THEME: The Dream Flashcards
(10 cards)
“Involuntarily I glanced seaward—and distinguished nothing except a single green light, minute and far away, that might have been the end of a dock.”
- CH1
- “Green” - The colour of money - perhaps symbolic of Gatsby’s desire for wealth to not only win Daisy back but in turn achieve the American dream. However, green is also arguably the colour of nature, which is a contrast from man-made money and conspicuous consumption, perhaps an allusion to the conflict of desire for wealth as well as the unnatural nature of these concepts.
- Symbol of Daisy - the green light is at the end of Daisy’s home’s dock. Gatsby is reaching for Daisy. However, is he reaching for Daisy or the wealth he associates with her?
- “Seaward” - the water blocks Gatsby from this American dream, and water is where he dies. Water is a symbol almost of his downfall. Icarus!
“‘Anything can happen now that we’ve slid over this bridge,’ I thought; ‘anything at all….’ Even Gatsby could happen, without any particular wonder.”
- CH4
- “Bridge” - a symbol of transition and entering a new land. Also a symbol of connection, perhaps an allusion to how Gatsby will always still be connected to his past, even if he crosses the bridge.
- “Even” - used to refer to something surprising and unexpected. Perhaps a suggestion that the dream is a surprising and almost implausible thing. A criticism? However, it also has this idea of “in spite of”, perhaps reminiscent of how Gatsby has attained the wealth he has today in spite of his past.
- “Gatsby could happen” - not only can Gatsby happen, but the idea of the American dream that is tied to him can happen.
- “Wonder” - connotations of magic and fantasy. Perhaps a suggestion that the dream is such a farfetched idea that it isn’t even human.
“The truth was that Jay Gatsby, of West Egg, Long Island, sprang from his Platonic conception of himself.”
- CH6
- “Sprang” - has connotations of life as it is the past tense version of “spring”, perhaps a metaphor by Fitzgerald, which links back into this idea of new life and becoming something from nothing, which is Fitzgerald clearly representing this idea of the American dream. One could even link this to “Daisy” and the fact that the flower is a spring flower, and this aligns with why Gatsby changed - because of societal pressure to be of old money, which is what Daisy represents for him, and that societal pressures creates Gatsby’s insecurities and desire to change from James Gatz to Jay Gatsby.
- “Platonic conception” - Plato believed there is an ideal world that isn’t ours. Our physical world is merely a shadow of a higher, realer realm of eternal unchanging forms (Plato’s Theory of Forms). Gatsby is stuck in this “Platonic realm”, and the Platonic realm can’t be comprehended by humans, just as his dream can’t be comprehended. The “Platonic conception” is the best version of oneself.

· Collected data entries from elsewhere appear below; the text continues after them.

DFT results

a single Cu adatom on θ-TaN(0001), with a full layer of NH in the places of the next N; RPBE (remark: the same calculation in r2SCAN+rVV10 missed its lab check on metal adatoms; an idealized termination); ΔE_ads from the free atom (negative = exothermic) -0.825 eV
a single Mo adatom on Co(0001) with a quarter monolayer of S; r2SCAN+rVV10 (remark: this method missed its lab check on metal adatoms; the added element's arrangement is assumed); ΔE_ads from the free atom (negative = exothermic) -5.101 eV
single W adatom on the Ru_0.75Co_0.25 top layer of Ru(0001); DFT (PBEsol) (remark: the same calculation in r2SCAN+rVV10 missed its lab check on metal adatoms; the added element's arrangement is assumed); ΔE_ads from the free atom (negative = exothermic) -7.671 eV
Ru monomer on Ni(111); r2SCAN+rVV10 (remark: this method missed its lab check on metal adatoms); ΔE_ads from the free atom (negative = exothermic) -4.623 eV
a single Ti adatom on bare TiN(100); rev-vdW-DF2 (remark: the same calculation in r2SCAN+rVV10 missed its lab check on metal adatoms; the program warned about an electronic state); ΔE_ads from the free atom (negative = exothermic) -3.231 eV
isolated Ru adatom on Cu(111) under 1.5% biaxial compressive strain; DFT (PBEsol) (remark: the same calculation in r2SCAN+rVV10 missed its lab check on metal adatoms); ΔE_ads from the free atom (negative = exothermic) -3.854 eV
a single Mo adatom on monolayer 1T-SnS2; rev-vdW-DF2 (remark: the same calculation in r2SCAN+rVV10 missed its lab check on metal adatoms; functionals disagree on its spin); ΔE_ads from the free atom (negative = exothermic) -4.889 eV
Co monomer on Al(111); r2SCAN+rVV10 (remark: this method missed its lab check on metal adatoms; functionals disagree on its spin); ΔE_ads from the free atom (negative = exothermic) -3.165 eV
Cu monomer on Hf(0001); r2SCAN+rVV10 (remark: this method missed its lab check on metal adatoms; the slab's magnetism may be an artefact); ΔE_ads from the free atom (negative = exothermic) -3.965 eV
lone Ru ad-atom directly on GaN(10-10), with no layer in between; r2SCAN+rVV10 (remark: this method missed its lab check on metal adatoms); ΔE_ads from the free atom (negative = exothermic) -2.984 eV
single Zn adatom on Si(111), with one CH3 on each top Si atom; rev-vdW-DF2 (remark: the same calculation in r2SCAN+rVV10 missed its lab check on metal adatoms); ΔE_ads from the free atom (negative = exothermic) -0.097 eV
single Ru adatom on the W_0.75Pt_0.25 top layer of W(110); DFT (PBEsol) (remark: the same calculation in r2SCAN+rVV10 missed its lab check on metal adatoms; the added element's arrangement is assumed); ΔE_ads from the free atom (negative = exothermic) -7.459 eV
lone Rh ad-atom directly on TiC(100), with no layer in between; r2SCAN+rVV10 (remark: this method missed its lab check on metal adatoms); ΔE_ads from the free atom (negative = exothermic) -4.131 eV
a single W adatom on Ir(111); DFT (PBEsol) (remark: the same calculation in r2SCAN+rVV10 missed its lab check on metal adatoms); ΔE_ads from the free atom (negative = exothermic) -7.414 eV
single W adatom on Ta(110) covered by one pseudomorphic Ti layer; RPBE (remark: the same calculation in r2SCAN+rVV10 missed its lab check on metal adatoms; the added element's arrangement is assumed); ΔE_ads from the free atom (negative = exothermic) -5.219 eV
a single Mo adatom on one layer of pseudomorphic Cu on Rh(111); RPBE (remark: the same calculation in r2SCAN+rVV10 missed its lab check on metal adatoms; the adatom is metastable, as it's lower once it enters or rearranges the surface; it's partly embedded in the top layer; the added element's arrangement is assumed); ΔE_ads from the free atom (negative = exothermic) -2.754 eV
single W adatom on the Mo_0.75Si_0.25 top layer of Mo(110); RPBE (remark: the same calculation in r2SCAN+rVV10 missed its lab check on metal adatoms; the added element's arrangement is assumed); ΔE_ads from the free atom (negative = exothermic) -5.676 eV
a single Pt adatom on Pd(111); DFT (PBEsol) (remark: the same calculation in r2SCAN+rVV10 missed its lab check on metal adatoms); ΔE_ads from the free atom (negative = exothermic) -4.662 eV
a single Pt adatom on bare β-Si3N4(0001); DFT (PBEsol) (remark: the same calculation in r2SCAN+rVV10 missed its lab check on metal adatoms; the surface is metastable, as it has a lower form); ΔE_ads from the free atom (negative = exothermic) -6.091 eV
a single F adatom on Ag(111); r2SCAN+rVV10 (remark: not checked against measurements); ΔE_ads from the free atom (negative = exothermic) -3.719 eV
single Ru adatom on bare wurtzite ZnO(10-10); DFT (PBEsol) (remark: the same calculation in r2SCAN+rVV10 missed its lab check on metal adatoms; the adatom is metastable, as it's lower once it enters or rearranges the surface; functionals disagree on its spin); ΔE_ads from the free atom (negative = exothermic) -2.575 eV
single adatom of Rh on a one-layer-thick MoS2 sheet; HSE06+D3(BJ)//r2SCAN+rVV10 (remark: the same calculation in r2SCAN+rVV10 missed its lab check on metal adatoms); ΔE_ads from the free atom (negative = exothermic) -2.719 eV
single Ir adatom on bare CoSi2(111), ending in a Si-Co-Si trilayer; r2SCAN+rVV10 (remark: this method missed its lab check on metal adatoms); ΔE_ads from the free atom (negative = exothermic) -7.972 eV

“I think that voice held him most with its fluctuating, feverish warmth because it couldn’t be over-dreamed—that voice was a deathless song.”
- CH5
- “Fluctuating” - this idea that the dream is fickle. There is no strength in it (reinforced by “feverish”), and it is a lie, as society has you fixed in your place.
- “Feverish” - connotations of illness. A criticism of the dream.
- Fricative alliteration emphasises.
- “Feverish warmth” - perhaps goes back to the Icarus metaphor? “Warmth” can be a good thing, but in this context, it is presented as an illness. Perhaps this is the idea of how it seems and how it truly is?
- Fever causes hallucinations. The American dream is a hallucination.
- “Deathless song” - symbolic of the American dream. A song is a formulation, fiction if you will. The idea that it is “deathless” may suggest the dream will thrive and fool many for years to come.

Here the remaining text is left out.